Director: Guy Ritchie
Starring: RobertDowney Jr, Jude Law, Rachel McAdams, Mark Strong
UK Release date: 26 December 2009
Certificate: 12A (128 mins)
Deerstalker, meerschaum pipe, magnifying glass, violin (maybe): these are the things we expect to see in any Sherlock Holmes film. Well, in this version you’ll see only the violin.
The team of people gathered around Guy Ritchie have produced a very different vision of the Conan Doyle stories, one which might surprise some, but which strikes this reviewer as a much more satisfactory response to the originals, and a significantly better interpretation of a fin-de-siècle vision of literary London than other recent films dealing with similar subject matter. Instead of the more predictable clichés, the team (reportedly drawing on an original story by producer Lionel Wigram) have taken a number of loose ends, subtexts and stray plot motifs to create a very successful evocation of what Holmes was really about – it is exactly the kind of fresh interpretation of a major literary text that last year’s Dorian Gray failed to offer. There are other connections between Holmes and a character drawn from Oscar Wilde – the tense homosexual possibilities in the relationship with Watson, the sense of the genius outsider with a clarity of vision not shared by mere mortals, not to mention the louche, debonair urbanity of a gentleman whose relationships are made complex by a richly Victorian combination of drug use, adventure, desire and denial.
This fresh vision of the nineteenth century borrows from a number of preceding innovators who have all lent their insight to this version of Sherlock Holmes to give it a certain edge.
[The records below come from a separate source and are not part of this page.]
formula; symmetry; method; Poisson ratio
Mo2Rh9Cd; P4/mmm, #123; ML-r2SCAN; 0.276
MgGe2O5; Cmce, #64; ML-r2SCAN; 0.291
Ti4NbGa5; P4/mmm, #123; ML-r2SCAN; 0.252
La4SbGe2Te; P2/m, #10; ML-r²SCAN+rVV10; 0.274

crystal & space group & theory & mean linear thermal expansion coefficient at 300 K from r2SCAN [10⁻⁶/K] \\
\hline
Ta$_{5}$ErSr$_{6}$O$_{20}$ & P1 & ML-r²SCAN, quasi-harmonic to first order & 8.8 \\
AgNiZr & Pnma & ML-r²SCAN, quasi-harmonic to first order & 11.5 \\
rubidium fluoride (RbF) & Fm$\bar{3}$m & ML-r²SCAN, quasi-harmonic to first order & 29.5 \\
CaGd2O4 & Pnma & ML-r²SCAN, quasi-harmonic to first order & 12.5 \\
Output of a DFT surrogate for materials that may not exist

compound	space group	theory	result
AlO₄SiTl	P6₃, No. 173	ML-r2SCAN	elastic constant (C12) 43 GPa
Pd3Au3RaGe2	P-62m	ML-r2SCAN	least unscreened plasma energy over polarisations 3.27 eV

## SrPtCu4 (space group P-6m2)
ML-r²SCAN results
bulk modulus: 111 GPa

## MgMoN2(10-12)/Dy(0001) interface, fit 3
ML-r²SCAN+rVV10 results
remark: this method failed a lab check
work of separation: 3.28 J/m²

## monolayer WSSe (Se side down) on Ti3C2Cl2
ML-r²SCAN+rVV10 results
unrelaxed work of separation: 0.29 J/m²

## glassy 71.2Al2O3·19.8SnO2·9Ta2O5
ML-r²SCAN+rVV10 results
remark: a learned potential made the glass
formation energy: -3.00 eV/atom

## Ta10Zr (space group C2/m), (51-1)-oriented surface
ML-r²SCAN results
work function: 4.75 eV

## LaCu4As2 (space group R-3m)
ML-r²SCAN+rVV10 results
bulk modulus: 109 GPa

## Pt2Hg5 (space group P-6m2)
ML-r²SCAN results
plasma frequency: 5.17 eV

## amorphous SiO2–HfO2 dielectric stack incorporating a layer of Ge–Nb–O with cation fractions of 75% Ge and 25% Nb
ML-r²SCAN results
remark: a learned potential made the glass; this method failed a lab check; the HfO2 is largely crystalline
threshold shift: -0.105 V

## PbTiO3 (space group P4mm), titanium self-interstitial
ML-r²SCAN with HSE06 band edges results
remark: further charges may be stable
transition level above valence band (+1/0): 2.85 eV

## CuTe(001)/MnS(100) contact
ML-r²SCAN+rVV10 with HSE06 band edges results
remark: this method failed a lab check
electron barrier: 2.24 eV

## Cu2Ru2O5 (space group Pna21), (320)-oriented surface
ML-r²SCAN results
work function: 5.14 eV

## a-HfSiO4 with an AlIn metal gate
ML-r²SCAN results
remark: a learned potential made the glass; this method failed a lab check
effective work function: 4.05 eV

## ZrTiMnAl3 (space group P63mc)
ML-r²SCAN results
resistivity at 300 K: 73 μΩ cm

## GaAlAs2 (space group I-42d), nitrogen atom occupying an arsenic lattice site
ML-HSE results
remark: further charges may be stable
transition level above valence band (0/-1): 1.83 eV

## amorphous Nb33La26W25Si16 oxide
ML-r²SCAN with HSE06's shift results
remark: a learned potential made the glass; this method failed a lab check
estimated Tauc gap: 4.37 eV

## amorphous Si65Ca35 oxynitride with 33% N
ML-r²SCAN+rVV10 results
remark: a learned potential made the glass
formation energy: -2.49 eV/atom

## RaCaO2 (space group Pnma), vacancy on the radium sublattice, Δμ at the growth limit of lowest defect ΔH_f
ML-r²SCAN with HSE06 band edges results
remark: further charges may be stable
formation energy with Fermi level in mid gap: 0.25 eV

## Ag2CuCr4O14·2H2O (space group P-1)
ML-r²SCAN+U results
remark: without LO-TO splitting
top optical phonon: 3481 cm⁻¹

## P63/mmc Nd(0001) on P42/mnm IrO2(101)
ML-r²SCAN+rVV10 results
remark: this method failed a lab check
work of separation: 5.19 J/m²

## CaSnO3–YScO3 heterointerface (substrate: CaSnO3(001))
an ML model of a dielectric-dependent hybrid with spin–orbit coupling results
remark: this method failed a lab check
electron barrier from the first layer into the second: 2.62 eV

## LiC2 (space group P6/mmm), (21-31)-oriented surface
ML-r²SCAN results
surface energy: 0.58 J/m²

## SnS2 monolayer/Fe(100)
ML-r²SCAN+rVV10 results
unrelaxed work of separation: 6.15 J/m²

## YMg2VN4 (space group P3121)
ML-GGA-PBEsol results
bulk modulus: 129 GPa

## Cu3IrO5 (space group P63/mmc)
ML-GGA-PBEsol results
estimated band gap: 0.00 eV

Properties predicted by machine learning for real and hypothetical materials

Calculations on KNaSi₃SnO₉ (space group R3m) with ML-r2SCAN yield an electron effective mass m* of 0.5 mₑ.
Calculations on Ag₂MgGeS₄ (space group I4̄) with ML-r2SCAN+rVV10 yield an electron effective mass m* of 0.24 mₑ.
With ML-r2SCAN+rVV10, we obtain for Zn₄Sb₂Te₃ (space group P2₁2₁2) an electron effective mass m* of 0.3 mₑ.
With ML-HSE06 with spin-orbit coupling where it matters, over all directions, we obtain for HfGeMo₄O₁₆ (space group Pmn2₁) an electron effective mass m* of 1.4 mₑ.
With ML-r2SCAN, we obtain for SrMgZn₂F₈ (space group P1̄) an electron effective mass m* of 0.6 mₑ.
Calculations on RaGeF₆ (space group R3̄) with ML-r2SCAN yield an electron effective mass m* of 0.6 mₑ.
With ML-r2SCAN, we obtain for CsPuAlSb3O11 (space group P3m1) an electron effective mass m* of 1.0 mₑ.
With ML-r2SCAN, we obtain for AgAlO₂ (space group P2/m) an electron effective mass m* of 0.5 mₑ.
Calculations on K₅TaTe₃W₄O₂₄ (space group Cm) with ML-r2SCAN+U yield an electron effective mass m* of 2.6 mₑ.
Calculations on KRe₂O₃ (space group P1̄) with ML-r2SCAN yield an electron effective mass m* of 4 mₑ.
With ML-r2SCAN, we obtain for NaKLa₂Ti₄O₁₂ (space group P1) an electron effective mass m* of 1.0 mₑ.
With ML-r2SCAN, we obtain for Cs2NaRhBr6 (space group Fm-3m) an electron effective mass m* of 0.7 mₑ.
Calculations on Si₂₆H₄₀FeN₂O₂ (space group P1̄) with ML-r2SCAN+rVV10 yield an electron effective mass m* of 8 mₑ.
Calculations on C₂₀H₂₄Mn₄I₂O₄Pd (space group P1̄) with ML-r2SCAN+rVV10 yield an electron effective mass m* of 12 mₑ.
Calculations on YSi2TaO8 (space group I-4m2) with ML-r2SCAN yield an electron effective mass m* of 3 mₑ.
With ML-r2SCAN+rVV10, we obtain for CaSn₂S₄ (space group Ama2) an electron effective mass m* of 0.6 mₑ.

What John Fowles did in The French Lieutenant’s Woman was popularised (and further feminised) in novels such as Sarah Walters’ Tipping the Velvet, showing us that the Victorians did, in fact, talk about sex (if often in coded ways). As a result we all have a better, sharper, fuller vision of Victorian ideas and attitudes, what they said and what they couldn’t possibly discuss in public (but just did anyway and made art about in the privacy of their studios). Adding to these literary sources are a number of filmic references taken from places as diverse as Baz Luhrman’s Moulin Rouge and Stanley Kubrick’s Eyes Wide Shut, where the latter may have assisted with its abiding images of ritualised, paganised sexual violence.
Very occasionally, the jokes fall a little flat, and perhaps only here does the whiff of the studio’s team of scriptwriters become a little overpowering. There is a slight ‘buckshot’ effect in the sense that a hundred different ideas have indeed been gathered from the source material: Irene Adler (Holmes’s only true love affair), the homosexual sub-text, Professor Morriaty, the drug use, the nods towards issues of contemporary concern and the embellishments of numerous vignettes from the stories… And all of them make it into the film because there was a real buzz at the script-writing meeting, and, like, we had all these really great ideas…
A design historian could pick holes here and there with some of the finer details of the settings (Tower Bridge is shown under construction giving a date of 1892, but the new Regent Street is also shown and complete which would probably need to be1895 or later…) but that would be churlish given the effective recreation of a milieu. It would also be nit-picking given the quality of this film, which has created such a vigorous, earthy vision of what became Edwardian London and its key literary creation.
If you haven’t seen the film yet, you may wish to turn away now, and read these last two paragraphs afterwards – because they give absolutely everything away. On the other hand, you might be the sort of reader of detective fiction who likes to turn to the final pages to find out just who did it, if so, read on. One of the other themes that this film picks up from Conan Doyle’s Sherlock Holmes (rather than Basil Rathbone’s or Jeremy Brett’s) is the consistent use of scientific method to debunk and undermine the superstitious, supernatural or ghostly (the sort of explanation to which all the other characters in Conan Doyle’s vision of the world always too readily resort). It’s a bit like the dénouement of every episode of Scooby Doo, where the ghosts of the old miner that terrified the town and destroyed the tourist industry turn out just to be a home movie projected onto the clouds by the embittered old janitor. In Conan Doyle, this theme is there in numerous of the stories, including ‘the Hound of the Baskervilles’, ‘the Speckled Band’, ‘the Sussex Vampire’, ‘the Devil’s Foot’, ‘the Lion’s Mane’ among others. With Thelma’s drive to demythologise and hunt out the rational truth, Robert Downey and Jude Law leap, run and pursue the bad guys all over London, lifting the covers of this esoteric meeting or that to show the machinery, technology and scientific explanations underneath.
So it is that the bad guy of the film, ‘Lord Blackwood’ (and his name is one of the more cheesy ideas to have got through the script-writing committee), turns out not to be the leader of an all-powerful magic cult, but a technological genius bent on deploying chemical weapons of unimaginable power. And if you find the quasi-fascist costuming of Blackwood just that little bit tasteless, you might relish the idea of a poison-gas time bomb ticking away underneath Parliament: it seems an appropriate way to start this year, in which a more recent hunt for fantasy weapons of mass destruction will return to haunt some of the parliamentarians involved.